Question

Solve the equation
\[x\left( x-1 \right)\left( x+2 \right)\left( x-3 \right)+8=0\]

Answer 1

Hint:First of all simplify the equation and form a quadratic equation. Now by hit and trial method, find the value of x which satisfies the equation. Now divide that factor by the given equation to find other factors. Keep repeating this method until you factorize the whole equation.

Complete step-by-step answer:
In this question, we have to solve the equation \[x\left( x-1 \right)\left( x+2 \right)\left( x-3 \right)+8=0\] and find the value of x. Let us consider the equation given in the question.
\[f\left( x \right)=x\left( x-1 \right)\left( x+2 \right)\left( x-3 \right)+8=0\]
By simplifying it, we get,
\[f\left( x \right)=\left( {{x}^{2}}-x \right)\left( {{x}^{2}}-x-6 \right)+8=0\]
\[f\left( x \right)={{x}^{4}}-2{{x}^{3}}-5{{x}^{2}}+6x+8=0\]
Now, start substituting the value of x = 0, 1, – 1, 2, – 2, etc. at which the value of the equation is 0 to find the factor.
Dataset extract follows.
-7.735, 22.216], [-9.692, -5.241, 22.211], [-5.52, -2.731, 22.206], [-1.344, -0.218, 22.2], [-9.69, -10.237, 22.212], [-4.113, -10.263, 22.231], [-8.287, -7.761, 22.233], [-4.113, -5.258, 22.233], [-8.289, -2.75, 22.231], [-4.117, -0.243, 22.226], [-9.006, -9.004, 24.493], [-4.831, -6.508, 24.509], [-9.002, -4.014, 24.47], [-4.828, -1.499, 24.473], [-4.834, -11.518, 24.492], [-3.398, -9.006, 24.494], [-7.553, -6.527, 24.495], [-3.39, -4.019, 24.499], [-7.573, -1.486, 24.481], [-7.563, -11.526, 24.486], [-6.198, -9.018, 24.476], [-10.382, -6.509, 24.492], [-6.19, -4.017, 24.471], [-2.03, -1.494, 24.458], [-10.377, -11.516, 24.47]]}, "structure_relaxed_in_r2scan": {"lattice_angstrom": [[-8.349, 0.0, 0.0], [-4.174, -12.523, 0.0], [-0.021, -4.892, 43.08]], "species": ["Ge", "Ge", "Nb", "Nb", "Nb", "Ge", "Ge", "Nb", "Nb", "Ge", "Ge", "Ge", "Ge", "Ge", "Ge", "Nb", "Nb", "Ge", "Ge", "Nb", "Ge", "Nb", "Ge", "Ge", "Ge", "Ge", "Nb", "Ge", "Ge", "Ge", "P", "P", "P", "P", "Nb", "P", "P", "P", "In", "In", "In", "In", "In", "In", "P", "P", "P", "P", "P", "P", "In", "In", "In", "In", "In", "In", "P", "P", "P", "P", "P", "P", "In", "In", "In", "In", "In", "In", "P", "P", "P", "P", "P", "P", "In", "In", "In", "In", "In", "In", "P", "P", "P", "P", "P", "P", "In", "In", "In", "In", "In", "In", "P", "P", "P", "P", "P", "P", "In", "In", "In", "In", "In", "In", "P", "P", "P", "P", "P", "P", "In", "In", "In", "In", "In", "In", "P", "P", "P", "P", "P", "P", "In", "In", "In", "In", "In", "In", "P", "P", "P", "Ge", "Ge", "Ge", "Ge", "Ge", "Ge", "Ge", "Ge", "Ge", "Nb", "Nb", "Nb", "Nb", "Nb", "P", "Ge", "Ge", "Ge", "Ge", "Ge", "Nb", "Nb", "Nb", "Ge", "Ge", "Ge", "Nb", "Ge", "Nb", "Ge", "Ge", "Ge", "Ge", "Ge", "Ge", "Ge", "Ge", "Ge", "Ge", "Ge", "Nb", "Nb", "Nb", "Nb", "Nb", "Nb", "Nb", "Nb", "Nb", "Nb", "Ge", "Ge", "Ge", "Ge", "Ge", "Ge", "Ge", "Ge", "Ge", "Ge", "Ge", "Ge", "Ge", "Ge", "Ge", "Ge", "Ge", "Ge", "Ge", "Ge", "Nb", "Nb", "Nb", "Nb", "Nb", "Ge", "Ge", "Ge", "Ge", "Ge", "Ge", "Ge", "Ge", "Ge", "Ge", "Nb", "Nb", "Nb", "Nb", "Nb"], "cartesian_positions_angstrom": [[-11.05, -10.363, -16.372], [-5.493, -10.411, -16.36], [-8.262, -0.376, -16.364], [-8.268, -10.36, -16.359], [-8.261, -5.386, -16.38], [-2.684, -5.331, -16.349], [-9.667, -7.922, -16.335], [-4.106, -7.866, -16.315], [-4.083, -2.879, -16.314], [-1.327, -2.898, -16.294], [-5.516, -5.399, -16.316], [-6.829, -2.826, -16.297], [-6.871, -7.847, -16.325], [-2.671, -0.296, -16.26], [-5.493, -0.38, -16.222], [-4.088, -10.382, -14.13], [-4.059, -5.384, -14.124], [-9.624, -5.406, -14.108], [-6.796, -10.273, -14.112], [-8.266, -2.805, -14.089], [-9.74, -10.282, -14.089], [-8.285, -7.88, -14.063], [-6.863, -0.36, -13.997], [-2.749, -2.774, -13.956], [-1.291, -0.332, -14.006], [-2.658, -7.83, -13.987], [-4.045, -0.173, -13.899], [-6.846, -5.288, -14.0], [-5.516, -2.951, -13.845], [-5.574, -7.793, -13.881], [-8.339, -10.625, -12.073], [-4.093, -8.521, -12.153], [-8.446, -6.263, -11.953], [-4.293, -1.753, -11.922], [-1.92, -4.278, -11.878], [-4.176, -10.646, -11.625], [-8.482, -2.488, -11.632], [-4.173, -5.276, -11.647], [-6.39, -10.384, -10.358], [-6.334, -6.111, -10.395], [-10.297, -10.631, -10.332], [-2.344, -6.878, -10.619], [-6.316, -2.131, -10.31], [-2.236, -1.85, -10.215], [-2.076, -4.21, -9.084], [-6.276, -8.262, -8.947], [-10.421, -8.548, -8.807], [-6.257, -0.092, -8.786], [-6.292, -4.155, -8.788], [-6.327, -12.378, -8.753], [-8.306, -8.293, -7.381], [-8.443, -4.126, -7.451], [-4.216, -8.364, -7.402], [-4.103, -4.225, -7.49], [-4.216, -0.026, -7.265], [-0.006, 0.01, -7.344], [-8.361, -6.21, -5.925], [-8.365, -2.087, -5.904], [-4.164, -6.269, -5.935], [-4.162, -2.167, -5.91], [-8.35, -10.399, -5.9], [-4.184, -10.423, -5.898], [-6.262, -10.436, -4.428], [-6.262, -6.262, -4.428], [-10.436, -10.436, -4.428], [-2.087, -6.262, -4.428], [-2.087, -2.087, -4.428], [-6.262, -2.087, -4.428], [-6.262, -8.349, -2.952], [-6.262, -4.174, -2.952], [-10.436, -8.349, -2.952], [-2.087, -4.174, -2.952], [-6.262, -12.524, -2.952], [-10.436, -12.524, -2.952], [0.0, 0.0, -1.476], [-4.174, -8.349, -1.476], [-4.174, 0.0, -1.476], [-8.349, -8.349, -1.476], [-8.349, -4.174, -1.476], [-4.174, -4.174, -1.476], [-4.174, -10.436, 0.0], [-4.174, -6.262, 0.0], [-8.349, -10.436, 0.0], [-8.349, -6.262, 0.0], [-8.349, -2.087, 0.0], [-4.174, -2.087, 0.0], [-6.262, -2.087, 1.476], [-10.436, -10.436, 1.476], [-2.087, -2.087, 1.476], [-6.262, -10.436, 1.476], [-6.262, -6.262, 1.476], [-2.087, -6.262, 1.476], [-10.436, -12.524, 2.952], [-10.436, -8.349, 2.952], [-6.262, -12.524, 2.952], [-6.262, -8.349, 2.952], [-6.262, -4.174, 2.952], [-2.087, -4.174, 2.952], [-4.174, -4.174, 4.428], [-4.174, 0.0, 4.428], [-8.349, -4.174, 4.428], [0.0, 0.0, 4.428], [-4.174, -8.349, 4.428], [-8.349, -8.349, 4.428], [-4.167, -2.071, 5.908], [-8.356, -10.441, 5.87], [-8.344, -2.066, 5.91], [-4.182, -10.456, 5.869], [-4.18, -6.279, 5.91], [-8.349, -6.267, 5.948], [-2.116, -6.316, 7.427], [-2.073, -2.053, 7.399], [-6.238, -6.322, 7.443], [-6.262, -2.043, 7.395], [-10.444, -10.474, 7.33], [-6.268, -10.486, 7.332], [-10.512, -8.46, 8.861], [-6.102, -4.145, 8.819], [-2.172, -4.161, 8.829], [-6.314, -8.482, 8.862], [-10.398, -12.473, 8.921], [-6.33, -12.488, 8.93], [-8.309, -4.248, 10.02], [-8.442, -8.982, 10.319], [-4.195, -12.121, 10.337], [-4.252, -8.649, 10.399], [-4.129, -3.493, 10.464], [-8.366, -12.04, 10.53], [-8.089, -6.58, 11.278], [-8.292, -2.043, 11.416], [-4.189, -6.116, 11.306], [-5.521, -10.326, 12.763], [-1.44, -2.851, 13.049], [-6.785, -2.826, 13.063], [-9.667, -7.722, 12.936], [-5.45, -0.302, 13.027], [-5.565, -5.22, 13.034], [-6.798, -7.888, 13.001], [-2.695, -5.322, 13.032], [-2.748, -0.298, 13.03], [-8.349, -10.278, 13.094], [-4.045, -7.867, 13.224], [-8.216, -0.144, 13.211], [-4.106, -2.738, 13.262], [-8.293, -5.238, 13.295], [-11.082, -10.289, 13.183], [-6.841, -10.284, 15.278], [-1.376, -0.188, 15.346], [-9.702, -10.228, 15.334], [-6.832, -0.3, 15.403], [-5.53, -7.72, 15.386], [-8.279, -2.752, 15.401], [-8.289, -7.73, 15.378], [-4.111, -10.281, 15.35], [-2.667, -7.782, 15.431], [-2.694, -2.754, 15.446], [-5.514, -2.709, 15.455], [-4.108, -5.227, 15.405], [-6.854, -5.296, 15.462], [-4.099, -0.255, 15.443], [-9.714, -5.229, 15.463], [-8.997, -9.02, 17.646], [-4.819, -6.512, 17.661], [-8.989, -3.997, 17.671], [-4.813, -1.496, 17.688], [-4.825, -11.522, 17.633], [-3.402, -9.009, 17.634], [-7.582, -6.513, 17.673], [-3.401, -3.995, 17.677], [-7.574, -1.476, 17.661], [-7.558, -11.462, 17.63], [-6.202, -9.013, 17.671], [-10.382, -6.511, 17.713], [-6.198, -3.986, 17.717], [-2.015, -1.484, 17.686], [-10.367, -11.503, 17.663], [-8.282, -10.257, 19.932], [-4.106, -7.757, 19.922], [-8.285, -5.254, 19.934], [-4.114, -2.746, 19.942], [-8.286, -0.23, 19.926], [-5.512, -10.292, 19.922], [-9.688, -7.806, 19.938], [-5.518, -5.295, 19.946], [-1.347, -2.774, 19.942], [-5.518, -0.267, 19.928], [-6.871, -7.726, 19.936], [-2.703, -5.212, 19.949], [-6.883, -2.696, 19.944], [-2.708, -0.188, 19.921], [-11.055, -10.228, 19.928], [-6.876, -10.278, 22.212], [-2.702, -7.781, 22.218], [-6.879, -5.284, 22.223], [-2.709, -2.782, 22.221], [-6.879, -0.267, 22.213], [-5.506, -7.724, 22.224], [-9.688, -5.237, 22.223], [-5.52, -2.726, 22.22], [-1.343, -0.211, 22.207], [-9.69, -10.23, 22.218], [-4.109, -10.264, 22.222], [-8.281, -7.757, 22.219], [-4.111, -5.253, 22.226], [-8.288, -2.743, 22.228], [-4.112, -0.243, 22.216], [-9.012, -8.988, 24.488], [-4.83, -6.491, 24.519], [-9.004, -4.004, 24.473], [-4.829, -1.493, 24.468], [-4.828, -11.509, 24.488], [-3.395, -9.003, 24.49], [-7.549, -6.528, 24.491], [-3.387, -4.018, 24.494], [-7.575, -1.484, 24.486], [-7.558, -11.524, 24.472], [-6.198, -9.009, 24.488], [-10.378, -6.505, 24.506], [-6.192, -4.011, 24.491], [-2.027, -1.498, 24.467], [-10.364, -11.506, 24.481]]}}], "notes_on_the_results": {"notes": ["in cells 1, 2 and 3 the two interfaces together are rich in the semiconductor's anions, as the search could choose among a face's endings and add atoms; a real contact with fewer to draw on could have another barrier", "the search could add or remove atoms at the chemical potentials given, as if from a reservoir, and the interface energy includes what that gained; had the two crystals been their only source, with pure elements left over, the same cells would give 1.34 J/m², or less if those elements reacted in turn"]}, "run_times": ["structure search with the learned potential PET-MAD, 3 runs (177 to 221 atoms): 777 to 1,149 s each on 16 vCPUs (AMD EPYC, Intel Xeon).", "r²SCAN relaxation in our DFT code, 2 runs (177 to 191 atoms): 352 to 727 s each on 16 vCPUs (AMD EPYC, Intel Xeon).", "r²SCAN single point in our DFT code (191 atoms): 373 s on 60 vCPUs (AMD EPYC).", "r²SCAN single point in our DFT code, 2 runs (177 to 221 atoms): 111 to 159 s each on 60 vCPUs (AMD EPYC).", "r²SCAN relaxation in our DFT code (221 atoms): 732 s on 60 vCPUs (Intel Xeon)."]}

By hit and trial method, we substitute the value of x = 2, we get,
\[f\left( x \right)={{\left( 2 \right)}^{4}}-2{{\left( 2 \right)}^{3}}-5{{\left( 2 \right)}^{2}}+6\left( 2 \right)+8\]
\[f\left( x \right)=16-16-20+12+8\]
\[f\left( x \right)=0\]
We have found that for x = 2, f (x) = 0. So, we get, (x – 2) as a factor of f(x). So by dividing f (x) by (x – 2), we get,
\[x-2\overset{{{x}^{3}}-5x-4}{\overline{\left){\begin{align}
  & {{x}^{4}}-2{{x}^{3}}-5{{x}^{2}}+6x+8 \\
 & \underline{-{{x}^{4}}-2{{x}^{3}}} \\
 & \text{ }0\text{ 0}-5{{x}^{2}}+6x+8 \\
 & \text{ }-5{{x}^{2}}+10x \\
 & \text{ }\underline{+\text{ }-\text{ }} \\
 & \text{ }0\text{ }-4x+8 \\
 & \text{ }-4x+8 \\
 & \text{ }\underline{+\text{ }-\text{ }} \\
 & \text{ 0} \\
\end{align}}\right.}}\]
So, we get, \[f\left( x \right)=\left( x-2 \right)\left( {{x}^{3}}-5x-4 \right)=0\] and \[h\left( x \right)={{x}^{3}}-5x-4\]
Now, to further factorize f(x), we will again start substituting different values of x like 0, 1, – 1, etc.
By hit and trial method, we have found that for x = – 1,
\[h\left( x \right)={{\left( -1 \right)}^{3}}-5\left( -1 \right)-4\]
\[h\left( x \right)=-1+5-4=0\]
So f (x) is also equal to zero at x = – 1. So, x + 1 is a factor of h(x) as well as f(x).
Now by dividing h(x) by (x+1), we get,
\[\left( x+1 \right)\overset{{{x}^{2}}-x-4}{\overline{\left){\begin{align}
  & {{x}^{3}}-5x-4 \\
 & \underline{-{{x}^{3}}} \\
 & 0\text{ }-{{x}^{2}}-5x-4 \\
 & \text{ }-{{x}^{2}}-x \\
 & \text{ }\underline{+\text{ }-} \\
 & \text{ }0\text{ }-4x-4 \\
 & \text{ }-4x-4 \\
 & \text{ }\underline{+\text{ }+} \\
 & \text{ }0\text{ }0 \\
\end{align}}\right.}}\]
So we get, \[h\left( x \right)=\left( x+1 \right)\left( {{x}^{2}}-x-4 \right)\] and \[f\left( x \right)=\left( x-2 \right)\left( x+1 \right)\left( {{x}^{2}}-x-4 \right)=0\]
So, we get x = 2 or x = – 1 or \[{{x}^{2}}-x-4=0\].
Now, to find x term of the equation \[{{x}^{2}}-x-4=0\], we use the quadratic formula where
\[x=\dfrac{-b\pm \sqrt{{{b}^{2}}-4ac}}{2a}\]
So, we get,
\[x=\dfrac{-\left( -1 \right)\pm \sqrt{1+16}}{2}\]
\[x=\dfrac{1\pm \sqrt{17}}{2}\]
So, we finally get the values of x from the given equation as
\[x=2,-1,\dfrac{1+\sqrt{17}}{2},\dfrac{1-\sqrt{17}}{2}\]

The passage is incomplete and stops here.